On the final session of the second day’s play, the lights came on and Mark Waugh basked in the spotlights, driving Kiwi spinner Daniel Vettori on to the roof of the five-tier Lillee–Marsh Stand. It was, declared local old-timers, probably the biggest six that the WACA had seen.
As Wisden later noted, in a decade in which Test cricket was struggling in several countries ‘to justify its existence as a commercial entity, the advent of Tests with supper intervals cannot be far away’.
In fact floodlights first came to cricket twenty years earlier, during a World Series match in Victoria in December 1977 between the World XI and Australia. John Woodcock of The Times sniffed that it was OK for Australians, what with them ‘being always early with their evening meal’. Others were less dismissive. Alan Lee predicted that the concept would ‘arouse the envy of the traditional authorities’.

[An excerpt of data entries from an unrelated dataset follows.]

Neural-network predictions for possibly hypothetical materials.

tetragonal Au6Zn (P4/mmm, tetragonal), neutral gold vacancy (V_Au), at the Au-rich extreme
functional: ML-r²SCAN
formation energy: 0.30 eV

cubic YPtSb (F-43m, cubic), oxygen on the antimony site (O_Sb)
functional: ML-r2SCAN with HSE06 band edges
remark: further charges may be stable
transition level above valence band (0/-1): 0.24 eV

tetragonal HoLu2O4I (I4/m, tetragonal)
functional: ML-r²SCAN
bulk modulus: 82 GPa

monoclinic Na16Hg3Te8 (Cm, monoclinic), tellurium vacancy (V_Te)
functional: ML-r2SCAN+rVV10 with HSE06 band edges
remark: further charges may be stable
transition level above valence band (0/-1): 1.71 eV

hexagonal ordered GaTe0.5Se0.5 (P-6m2, hexagonal)
functional: ML-r2SCAN+rVV10
hole mass: 0.283 m_e

monoclinic NiGeSe3 (C2, monoclinic)
functional: ML-r2SCAN and r2SCAN+rVV10
static dielectric constant: 10.9

orthorhombic UPdNi (Imma, orthorhombic)
functional: ML-r2SCAN, quasi-harmonic to first order
mean linear thermal expansion at 300 K by r2SCAN: 12.5 10⁻⁶/K

amorphous La–Zr–Ti–W–O (20.8 at.% La, 8 at.% Zr, 6.6 at.% Ti, 1.1 at.% W and 63.6 at.% O)
functional: ML-r²SCAN
remark: a learned potential made the glass
static dielectric constant: 24.4

Ga0.75In0.25As/In0.4375Al0.125Ga0.4375As heterostructure on In0.05Ga0.95As(001)
functional: ML-HSE06+SOC
remark: this method failed a lab check
hole barrier from the first layer into the second: 0.01 eV

BiOCl (001) (P4/nmm) on RbAgO (100) (I4/mmm), coincidence cell 2
functional: ML-r2SCAN+rVV10 with HSE06 band edges
valence offset (film less substrate): -3.02 eV

phosphorene monolayer on a RuO2 (110) electrode
functional: ML-r2SCAN+rVV10 with HSE06 band edges
remark: this method failed a lab check
electron barrier: 0.35 eV

tetragonal Ni4AgAu (P4mm, tetragonal)
functional: ML-r²SCAN
resistivity at 300 K: 5.1 μΩ cm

| crystal | symmetry | case | method | remark | result |
|---|---|---|---|---|---|
| crystalline WAlN2 on amorphous ZrO2 with 7 O/nm² between them | - | - | ML-r2SCAN | a learned potential made the glass | rigid work of separation 4.8 J m-2 |
| MgRuGe2 | Cmcm | - | ML-r2SCAN | - | unscreened plasma frequency 2.9 eV |
| β-AlIn₀.₂₅Ga₀.₇₅O₃/β-AlGaO₃ grown on β-Al₀.₅Ga₁.₅O₃(010) | - | - | an ML model of a dielectric-dependent hybrid + SOC | this method failed a lab check | hole barrier from β-AlIn₀.₂₅Ga₀.₇₅O₃ into β-AlGaO₃ -0.1 eV |
| Cd1 Se1 Te4 Zn4 | Imm2 | Li_Zn | ML-HSE06 | further charges may be stable | ε(0/-) − E_v 0.0 eV |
Estimates, from a fitted model

For each compound: ML-estimated E_g [eV]; ML-estimated melting point [kelvin]
Ga2CoSe4 is 1.9 1287
Bi2Te2.94Mg0.06 is 0.22 849
Sr2.4Ca0.6Bi1.06N0.97O0.05 is 0.9 1670
LaGd3S6 is 2.2 1896
Na4GeSe4 is 2.5 941
Sb2S2.13Se0.87 [Pnma] is 1.4 819
K2TiCu2Te4 is 1.2 1133
FeSb2O4Cl [C2/m] is 2.1 1037
Al0.9Ga0.1As0.533Sb0.467 is 1.6 1375
Al1.71Ga0.29HgS4 is 3.2 1336
NaCo0.99Ca0.01O2 is 1.9 1831
In2Se1.76S1.24 is 1.9 1129
NaScSe1.9S0.1 [R-3m] is 2.3 1577
CsYb0.96Cu0.04ZnS3 is 2.6 1476
Co0.74Ni0.26TiO3 is 2.2 1748
AgPr0.67In0.33S2 is 1.9 1339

| Compound | Space group | Method | Predicted band gap [eV] |
|---|---|---|---|
| TeMoRhPbO9 | C2/c | ML-DFT (r2SCAN) | 0.1 |
| Ta3Ru8Sn5 | Cm | ML-DFT (r2SCAN) | 0.0 |
| La2NiC6 | Amm2 | ML-DFT (r2SCAN) | 0.0 |
| Ca4N2BrF | R-3m | ML-DFT (r2SCAN) | 2.6 |
| MnSbRuO4 | Fddd | ML-DFT (r2SCAN) | 0.0 |
| Mg5Mn9VCo3O28 | R-3m | ML-r2SCAN+U | 1.0 |
| TlBa2O4 | P2/m | ML-r2SCAN+U | 0.8 |
| Al4CrGaNi7Pb5 | R3m | ML-DFT (PBEsol) | 0.0 |
| Li3GdY3BO9 | P-1 | ML-DFT (r2SCAN) | 4.5 |
| Nb4N2AsS | P-6m2 | ML-DFT (r2SCAN) | 0.0 |
| BaZn4InCu2Pd2 | P4/mmm | ML-DFT (r2SCAN) | 0.0 |
| LaGaTe2 | R-3m | ML-DFT (r2SCAN) | 0.6 |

Estimates, from a fitted model

Columns: ML-estimated lattice constant [Å]; ML-estimated formation enthalpy per atom [eV/atom]; ML-estimated elastic modulus [GPa]; ML-estimated atomic volume [Å³ per atom]
Li7.99O0.01N2Te (I41md), 6.93 -0.68 89 12.27
Ba3Cu10O17 (#166), 6.180 -1.2 95 13.12
Cd2Cl (Pa-3), 8.00 -0.58 30.5 24.6
La2Pr2In (#127), 6.55 -0.33 48.7 33.6
Te2PtO2 (P-3m1), 4.367 -0.70 83 18.42
AgGa3P2Te2 (#115), 4.113 -0.38 73 24.3
Sr(CoO)2 (#129), 3.871 -1.7 123 13.43
CaRuGe (P4/nmm), 4.239 -0.57 109 20.1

Surrogate-model predictions for materials that may not exist (not calculations).

Al₃Pd₂Au (Fmmm, orthorhombic) | ML-DFT-r2SCAN | D(EF) with spin-orbit interaction 0.241 per eV per atom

ML-HSE gives Ba3Dy2O5F2 (I4/mmm) a reflectance below the gap of 0.084.
ML-r2SCAN shifted to the HSE06 gap gives Ba6GaN5 (P63/mcm) a predicted onset above band gap of 0.486 eV.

It aroused only their indifference. As Rob Steen explained in an essay for the 1998 edition of Wisden: ‘State funds provided pylons in Brisbane and Perth. English concessions to all this garish modernity were hesitant and fleeting.’ India, on the other hand, pumped money from the 1996 World Cup it had hosted into installing floodlights at its major stadiums. Some English counties were more enthusiastic than others; Edgbaston hoisted some temporary lights within days of the ICC’s ruling in 1997, and 15,174 spectators came to see Warwickshire play Somerset in a Sunday league match.
But what held back the English was their fear of the weather. Floodlit cricket was suitable for Australia and the subcontinent, but not in Blighty, surely, where even in the summer sun a chill dampness lingers?
But as attendances for county matches continued to drop and the ECB searched around desperately for a way to bring back the fans (which ultimately would lead to Twenty20), so an acceptance seeped into the MCC that Lord’s would have to move with the times. The traditionalists were mortified. Writing in the Daily Mail, Ian Woolridge shed tears of anguish which practically dripped on to the page as he informed readers that ‘radical proposals [are] now under consideration to transform this historic territory into a pop venue or theme park’.
Temporary floodlights were installed at Lord’s in 2007, and then in 2009 – after protracted negotiations with local residents, who threatened legal action if there was a ‘visual intrusion’ – work began to erect a set of permanent lights. They are state-of-the-art, retractable telescopic lights that are raised from their lower level of 97 feet up to 157 feet 6 inches by a hydraulic ram.
The floodlights were an immediate success, seeing the light of night for the first time on 27 May in a Twenty20 match between Middlesex and Kent.
Encouraged by the commercial success of floodlit cricket, the ICC announced in October 2012 that in the future countries will be permitted to schedule day–night Tests. ‘Bring it on!’ exclaimed former Australian wicketkeeper Rodney Marsh, a recent addition to the MCC’s world cricket committee. ‘People need to understand that during World Series Cricket we played Super Tests at night,’ he added. ‘There is no reason why this can’t happen with Test matches today.’
What would need to change in order to accommodate Test cricket at night is the colour of the ball. Red would be impossible to see, agreed Marsh, who suggested they ‘could use a red ball in the day time and white clothing, and then change to colours and a white ball in the evening session’.
But Marsh acknowledges that for such an innovation to happen the ICC will have to be ‘courageous’. Or, to put it another way, they’ll have to show balls.